AIM OF THE EXERCISE:
Return the data that follows exactly, with each line intact.

INPUT FOR THIS TASK:

______________________________

First-principles data

Task: estimate the DFT (r2SCAN) result for monoclinic Ag10Cu5Fe (No. 8) (closely spaced dopants).
Answer: shortest distance between the two Fe atoms 2.339 Å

{"compound": "Ca2Cu4SiGe", "space_group": "P-3m1", "system": "(10-10) surface, 3.5 Å film", "method": "HSE06", "calculated bandgap [eV]": 0.0}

{"formula": "alpha-PbF2", "sg": "Pnma", "xc": "PBE0@PBE", "theoretical band gap [eV]": 6.3, "observed": "PbF2 (cubic, Fm-3m): band gap = 5.0 eV"}
{"formula": "B2NP", "sg": "P3m1", "case": "(11-20) surface plane, 8.6 Å thick film", "xc": "HSE06@PBE", "theoretical band gap [eV]": 1.6}
{"formula": "Pb2ZrNbO6", "sg": "Fm-3m", "xc": "PBEsol", "theoretical band gap [eV]": 0.0}
{"formula": "Sc3SbTe6", "case": "sheet", "xc": "PBE", "theoretical band gap [eV]": 0.5}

First-principles data

Calculations on ZnMnFe4O8 (F-43m, No. 216) with r2SCAN+U yield a cell volume per atom of 11 A^3/atom.
With r2SCAN, we obtain for Mn2IrPtAl (Cmmm, No. 65) a formation energy of -0.7 eV atom⁻¹.
With PBE, we obtain for La2Mg2Ir3Si3 (P-4m2, No. 115) a cell volume per atom of 20 A^3/atom.
Calculations on MgCd2Pb (P4/mmm, No. 123) with r2SCAN yield a net spin moment of 0.0 Bohr magnetons per atom.
With r2SCAN, we obtain for CuCoMnO4 (Imma, No. 74) a cell volume per atom of 10 A^3/atom.
Calculations on Ti3B2S2 (P-6m2, No. 187) with PBE yield a net spin moment of 0.0 Bohr magnetons per atom.
With r2SCAN, we obtain for NaMgN (P213, No. 198) a theoretical density of 2.37 g/cm³, a formation energy ΔEcp relative to the most competing phases of 150 meV/atom and a crystal binding energy relative to isolated atoms of 2.91 eV atom⁻¹.
With r2SCAN+U, we obtain for CoVO4 (Imma, No. 74) (without spin polarization) a theoretical density of 4.66 g/cm³.
With HSE06, we obtain for SrAuSb (P63/mmc, No. 194) a theoretical density of 7.96 g/cm³ and a formation energy ΔEcp relative to the most competing phases of -192 meV/atom.
With PBE, we obtain for PtSnSe (Pmn21, No. 31) a formation energy of -0.5 eV atom⁻¹.
Calculations on CsFeO2 (Cmce) with PBE yield a largest atomic magnetic moment of 3.09 Bohr magnetons, a magnetization of 0.00 T and a FM stabilisation energy against the most favourable competing order of -598 meV per magnetic atom. In experiments on CsFeO2 (Pbca), the ordered moment is 3.9 μB (for Fe, neutron powder diffraction).
With r2SCAN, we obtain for Zr6FeSn2 (P-62m, No. 189) a theoretical density of 7.19 g/cm³, a formation energy ΔEcp relative to the most competing phases of 25 meV/atom, a crystal binding energy relative to isolated atoms of 5.42 eV atom⁻¹ and a total density of states (TDOS) at EF of 0.96 per eV per atom.
Calculations on Na2CuBe3P3 (R3m, No. 160) with r2SCAN+rVV10 yield a theoretical density of 2.69 g/cm³ and a crystal binding energy relative to isolated atoms of 3.62 eV atom⁻¹.
With r2SCAN, we obtain for Ca(O2)2 (P42/n) a formation energy of -1.2 eV atom⁻¹.
Calculations on double perovskite NiMnSc2O6 with r2SCAN+U yield a theoretical density of 5.05 g/cm³ and a formation energy ΔEcp relative to the most competing phases of 22 meV/atom.
With r2SCAN, we obtain for ReCoOsB2 (Imm2, No. 44) a net spin moment of 0.0 Bohr magnetons per atom.
Calculations on kyawthuite (bismuth antimonate) with r2SCAN yield a formation energy of -1.5 eV atom⁻¹.
Calculations on Cs2AgMgF6 (P4/mmm, No. 123) with r2SCAN yield a largest atomic magnetic moment of 0.30 Bohr magnetons, a magnetization of 0.00 T and a FM stabilisation energy against the most favourable competing order of -19 meV per magnetic atom.
Calculations on La2CAs (I-42d, No. 122) with r2SCAN yield a formation energy of -1.0 eV atom⁻¹.
Calculations on Mg2MnWO6 (Pc, No. 7) with r2SCAN+U yield a largest atomic magnetic moment of 4.15 Bohr magnetons, a magnetization of 0.00 T and a FM stabilisation energy against the most favourable competing order of -11 meV per magnetic atom.
Calculations on Li17Sr2 (P6/mmm) with r2SCAN yield a net spin moment of 0.0 Bohr magnetons per atom.
Calculations on MnNi6BeTe (Amm2, No. 38) with r2SCAN+rVV10 yield a formation energy of -0.2 eV atom⁻¹.
With r2SCAN+rVV10, we obtain for BaBiTeS2 (P21, No. 4) a cell volume per atom of 30 A^3/atom.
With PBE, we obtain for Na2CrCl4 (P21/c) a theoretical smallest direct gap of 1.04 eV.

______________________________

WRITTEN SOLUTION:
First-principles data

Task: estimate the DFT (r2SCAN) result for monoclinic Ag10Cu5Fe (No. 8) (closely spaced dopants).
Answer: shortest distance between the two Fe atoms 2.339 Å

{"compound": "Ca2Cu4SiGe", "space_group": "P-3m1", "system": "(10-10) surface, 3.5 Å film", "method": "HSE06", "calculated bandgap [eV]": 0.0}

{"formula": "alpha-PbF2", "sg": "Pnma", "xc": "PBE0@PBE", "theoretical band gap [eV]": 6.3, "observed": "PbF2 (cubic, Fm-3m): band gap = 5.0 eV"}
{"formula": "B2NP", "sg": "P3m1", "case": "(11-20) surface plane, 8.6 Å thick film", "xc": "HSE06@PBE", "theoretical band gap [eV]": 1.6}
{"formula": "Pb2ZrNbO6", "sg": "Fm-3m", "xc": "PBEsol", "theoretical band gap [eV]": 0.0}
{"formula": "Sc3SbTe6", "case": "sheet", "xc": "PBE", "theoretical band gap [eV]": 0.5}

First-principles data

Calculations on ZnMnFe4O8 (F-43m, No. 216) with r2SCAN+U yield a cell volume per atom of 11 A^3/atom.
With r2SCAN, we obtain for Mn2IrPtAl (Cmmm, No. 65) a formation energy of -0.7 eV atom⁻¹.
With PBE, we obtain for La2Mg2Ir3Si3 (P-4m2, No. 115) a cell volume per atom of 20 A^3/atom.
Calculations on MgCd2Pb (P4/mmm, No. 123) with r2SCAN yield a net spin moment of 0.0 Bohr magnetons per atom.
With r2SCAN, we obtain for CuCoMnO4 (Imma, No. 74) a cell volume per atom of 10 A^3/atom.
Calculations on Ti3B2S2 (P-6m2, No. 187) with PBE yield a net spin moment of 0.0 Bohr magnetons per atom.
With r2SCAN, we obtain for NaMgN (P213, No. 198) a theoretical density of 2.37 g/cm³, a formation energy ΔEcp relative to the most competing phases of 150 meV/atom and a crystal binding energy relative to isolated atoms of 2.91 eV atom⁻¹.
With r2SCAN+U, we obtain for CoVO4 (Imma, No. 74) (without spin polarization) a theoretical density of 4.66 g/cm³.
With HSE06, we obtain for SrAuSb (P63/mmc, No. 194) a theoretical density of 7.96 g/cm³ and a formation energy ΔEcp relative to the most competing phases of -192 meV/atom.
With PBE, we obtain for PtSnSe (Pmn21, No. 31) a formation energy of -0.5 eV atom⁻¹.
Calculations on CsFeO2 (Cmce) with PBE yield a largest atomic magnetic moment of 3.09 Bohr magnetons, a magnetization of 0.00 T and a FM stabilisation energy against the most favourable competing order of -598 meV per magnetic atom. In experiments on CsFeO2 (Pbca), the ordered moment is 3.9 μB (for Fe, neutron powder diffraction).
With r2SCAN, we obtain for Zr6FeSn2 (P-62m, No. 189) a theoretical density of 7.19 g/cm³, a formation energy ΔEcp relative to the most competing phases of 25 meV/atom, a crystal binding energy relative to isolated atoms of 5.42 eV atom⁻¹ and a total density of states (TDOS) at EF of 0.96 per eV per atom.
Calculations on Na2CuBe3P3 (R3m, No. 160) with r2SCAN+rVV10 yield a theoretical density of 2.69 g/cm³ and a crystal binding energy relative to isolated atoms of 3.62 eV atom⁻¹.
With r2SCAN, we obtain for Ca(O2)2 (P42/n) a formation energy of -1.2 eV atom⁻¹.
Calculations on double perovskite NiMnSc2O6 with r2SCAN+U yield a theoretical density of 5.05 g/cm³ and a formation energy ΔEcp relative to the most competing phases of 22 meV/atom.
With r2SCAN, we obtain for ReCoOsB2 (Imm2, No. 44) a net spin moment of 0.0 Bohr magnetons per atom.
Calculations on kyawthuite (bismuth antimonate) with r2SCAN yield a formation energy of -1.5 eV atom⁻¹.
Calculations on Cs2AgMgF6 (P4/mmm, No. 123) with r2SCAN yield a largest atomic magnetic moment of 0.30 Bohr magnetons, a magnetization of 0.00 T and a FM stabilisation energy against the most favourable competing order of -19 meV per magnetic atom.
Calculations on La2CAs (I-42d, No. 122) with r2SCAN yield a formation energy of -1.0 eV atom⁻¹.
Calculations on Mg2MnWO6 (Pc, No. 7) with r2SCAN+U yield a largest atomic magnetic moment of 4.15 Bohr magnetons, a magnetization of 0.00 T and a FM stabilisation energy against the most favourable competing order of -11 meV per magnetic atom.
Calculations on Li17Sr2 (P6/mmm) with r2SCAN yield a net spin moment of 0.0 Bohr magnetons per atom.
Calculations on MnNi6BeTe (Amm2, No. 38) with r2SCAN+rVV10 yield a formation energy of -0.2 eV atom⁻¹.
With r2SCAN+rVV10, we obtain for BaBiTeS2 (P21, No. 4) a cell volume per atom of 30 A^3/atom.
With PBE, we obtain for Na2CrCl4 (P21/c) a theoretical smallest direct gap of 1.04 eV.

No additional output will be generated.